Last month, Owens and his wife, Carmen, finalized their adoptions of 13-year-old Stanley and 9-year-old Kensly, more than two years after a massive earthquake in Haiti destroyed the boys' orphanage outside of Port-au-Prince.

"It was scary," said Kensly, who was just seven years old at the time. "It started to shake and I started running. We slept outside for a few days."

The earthquake struck on January 12, 2010. On January 18, Stanley, Kensly and their friend and fellow orphan Fekens, 10, were part of a group of children flown out of Haiti in a dramatic emergency airlift, coordinated by former Pennsylvania Gov. Ed Rendell.

"That plane was loud," said Kensly.

The plane was meant for children who had already been matched with adoptive parents in the U.S. and Canada. However, twelve children in the group, including Stanley, Kensly and Fekens, were not yet matched.

"From what we understood, they shouldn't have been taken out of Haiti," said Eileen Dusch, who adopted Fekens on March 23, 2012, the same day the Owenses adopted their sons.

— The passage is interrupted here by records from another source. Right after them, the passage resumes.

single-layer GaTe supported on Rh(100) by ML-r²SCAN+rVV10 with HSE06 band edges (remark: this method failed a lab check) -> φBn 0.90 eV
monolayer GaS on VN(100) by ML-r²SCAN+rVV10 with HSE06 band edges (remark: this method failed a lab check) -> φBn 0.40 eV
# Neural-network predictions for possibly hypothetical materials

Task: estimate the ML-r2SCAN and PBEsol result for Gd3(GaO3)S3 in P-1.
Answer: ionic dielectric constant 11.1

{"compound": "Ia3̄ La₂O₃ (110) with an I4̄2d CuGaS₂ (110) overlayer", "method": "ML-r²SCAN+rVV10 with HSE06 band edges", "valence band lineup (CuGaS₂ measured from La₂O₃) [eV]": 2.03}
{"compound": "Pnma CuSbS₂ (001) with a P4/nmm SmSF (001) overlayer, coincidence cell 2", "method": "ML-r²SCAN+rVV10 with HSE06 band edges", "remark": "4f levels left out", "valence band lineup (SmSF measured from CuSbS₂) [eV]": -1.10}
# Machine-learning estimates for known or invented materials (not first-principles results)

ML-DFT (r2SCAN) run on AuSb2Zn [No. 166] finished: dielectric loss factor ε″ at 633 nm wavelength = 17.7
ML-DFT (r2SCAN) run on AgFe4Pt [No. 123] finished: dielectric loss factor ε″ at 633 nm wavelength = 18.5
{"formula": "Sc6Sb3Se2S", "sg": "C2/m", "xc": "ML-r2SCAN+rVV10", "interband part of Im ε(ω) at a photon energy of 0.75 eV": 12.9}
{"formula": "osmium (0001)/silicon carbide (10−10) (4H structure) interface", "xc": "ML-r2SCAN+rVV10", "remark": "this method failed a lab check", "equilibrium contact angle [degrees]": 89}
{"formula": "Cmc21 Al4CO4(110) on P-4m2 CdZnTe2(100) [zincblende (110)]", "xc": "ML-r2SCAN+rVV10 with HSE06 band edges", "Ec(film) - Ec(substrate) [eV]": 1.74}
{"formula": "Mn3HfO8", "sg": "P63mc", "xc": "ML-r2SCAN+U and HSE06", "strongest infrared line wavenumber [1/cm]": 470}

"They were the extra twelve that were on the plane, that weren’t supposed to be there," said Fekens new father, Michael Dusch.

Rendell, along with two Pittsburgh women who ran the orphanage in Haiti, refused to leave the unmatched children behind. At the last minute, the U.S. State Department relented, and scrambled to get the kids the necessary paperwork to enter the U.S.

"The others will go to Catholic charities and won't have any problem getting adopted," Rendell told Fox News at the Port-au-Prince airport, the night of the flight out of Haiti.

Fekens, Stanley and Kensly are the last of the unmatched kids to be adopted. They spent a year living at Holy Family children's home in Pittsburgh, before going home with their new mothers: two women who had been helping to care for the boys at Holy Family. Mrs. Dusch works as a manager at the home. Mrs. Owens is a volunteer, and is already mother to six other children.

"We have eight children now. And I think we can honestly say that our family is now complete," said Mrs. Owens. "I thought it was complete before, until we met these two. Now, we know it's complete."

The boys now have new last names. Their next step is new nationalities. However, according to U.S. immigration law, they can't apply for American citizenship yet because there is a two-year waiting period from the date of their adoption.

"We've waited a long time,” said Mr. Owens. “No one can take them away from us now."